The head of the Grand Lodge of Illinois Freemasons has publicly opposed actions by grand lodges in Tennessee and Georgia banning gay members.
On March 26, Grand Master Anthony R. Gracco wrote on the Grand Lodge of Illinois' website that the ban upheld in Tennesee two days earlier "is not consistent with Masonic principles. It contradicts the open and inclusive culture that is the foundation of Masonry which unites men of various geographic, religious, ethnic, socio-economic, etc. backgrounds. We purposely bring good men together to collectively improve ourselves, serve our Masonic family and support our communities."
He added, "The influence of individual religious beliefs on the actions of these two Grand Lodges is not appropriate for Masonry and has no place in the governance of its members. It is through the religious tolerance and acceptance taught in Masonry that enables Brothers from various faiths to see past differences to look for what matters most, a Brother's good heart and upright actions."
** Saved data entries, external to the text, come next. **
DFT results

crystal	system	functional	remark	result
the reaction Si2H6* → 2 SiH3* on Si-terminated tetragonal MoSi2(112)	-	harmonic transition-state theory on RPBE//rev-vdW-DF2	DFT didn't follow the whole path	log10 of the backward rate constant in s⁻¹ (300 °C, per site at unit coverages) -6.2; log10 of the reaction probability per collision from the gas (300 °C) -11.7
reaction TiCpCl3* + Si* → TiCpCl2* + SiCl* on Si-terminated C49-TiSi2(021) (axes a < c < b)	-	harmonic transition-state theory on r2SCAN+rVV10//rev-vdW-DF2	the same calculation in rev-vdW-DF2 missed its lab check on barriers; the surface itself rearranges; a lower path, on which other bonds change too, may exist; the barrier may be too low, as DFT didn't follow the whole path	log10 of the backward rate constant in s⁻¹ (300 °C, per site at unit coverages) -6.3
breaking of the O–Si bond of surface-bound SiO, giving O* and Si*, on Mo(110) predosed to 16.9 Si per nm²	cell cross-section 1.12 nm^2	harmonic transition-state theory on optB88-vdW//rev-vdW-DF2	the same calculation in rev-vdW-DF2 missed its lab check on clean surfaces' barriers; the surface itself rearranges; the layer rearranges into a higher form than its reference, and a lower one may exist; the barrier may be too high, as the path starts above the reactants' lowest state	log10 of the backward rate constant in s⁻¹ (300 °C, per site at unit coverages) 6.1
the reaction Nb(N(CH3)2)* + H* → Nb* + HN(CH3)2* on Si-terminated NbSi2(10-12)	-	harmonic transition-state theory on optB88-vdW//rev-vdW-DF2	the same calculation in rev-vdW-DF2 missed its lab check on barriers; the surface itself rearranges	log10 of the backward rate constant in s⁻¹ (300 °C, per site at unit coverages) 6.2
surface step Al(CH<sub>3</sub>)<sub>2</sub>ClI* + Cu* ⟶ Al(CH<sub>3</sub>)ClI* + Cu(CH<sub>3</sub>)* on θ-CuAl<sub>2</sub>(001) terminated by Al	-	harmonic transition-state theory on r2SCAN+rVV10//rev-vdW-DF2	the same calculation in rev-vdW-DF2 missed its lab check on barriers; the path may rise further; a lower minimum than the products' lies just after the saddle; only an estimate, as no saddle converged	log10 of the backward rate constant in s⁻¹ (300 °C, per site at unit coverages) 7.3
the reaction H2* → 2 H* on Ru(0001) precovered with 2.9 tmm per nm²	1.02 nm² cell, tmm: trimethylenemethane	harmonic transition-state theory on optB88-vdW//rev-vdW-DF2	the same calculation in rev-vdW-DF2 missed its lab check on clean surfaces' barriers	log10 of the backward rate constant in s⁻¹ (300 °C, per site at unit coverages) 8.3; log10 of the reaction probability per collision from the gas (300 °C, if the layer doesn't block it) -0.7
the reaction N2H4* + F* → NH2NH* + HF* on Rh(111)	-	harmonic transition-state theory on rev-vdW-DF2	this method missed its lab check on barriers; a lower minimum than the products' lies just after the saddle	log10 of the backward rate constant in s⁻¹ (300 °C, per site at unit coverages) 9.5
Cl* + H<sub>2</sub>O* → OH* + HCl* on Si-terminated NiSi<sub>2</sub>(111)	-	harmonic transition-state theory on rev-vdW-DF2	this method missed its lab check on barriers	log10 of the backward rate constant in s⁻¹ (300 °C, per site at unit coverages) 11.5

Gracco nevertheless said that he respected the sovereignty of the Tennessee and Georgia chapters, since membership matters within the Freemasons are usually determined state by state. But that has not stopped Washington, D.C., and California chapters from suspending relations with Tennessee and Georgia, according to the Tennessean.
The Tennessee Freemasons voted to uphold the vote March 24, in a closed meeting in Nashville. Last fall, the Grand Lodge of Tennessee suspended two members, Dennis Clark and Mark Henderson of Somerville, Tennessee, after they'd gotten married. The Georgia ban was implemented in Sept. 2015 and upheld the following month.
Clark told The Tennessean that he has received encouragement from members across the country. "The vast majority are absolutely appalled," said Clark. "The opinion of the fraternity itself should remain as positive as ever."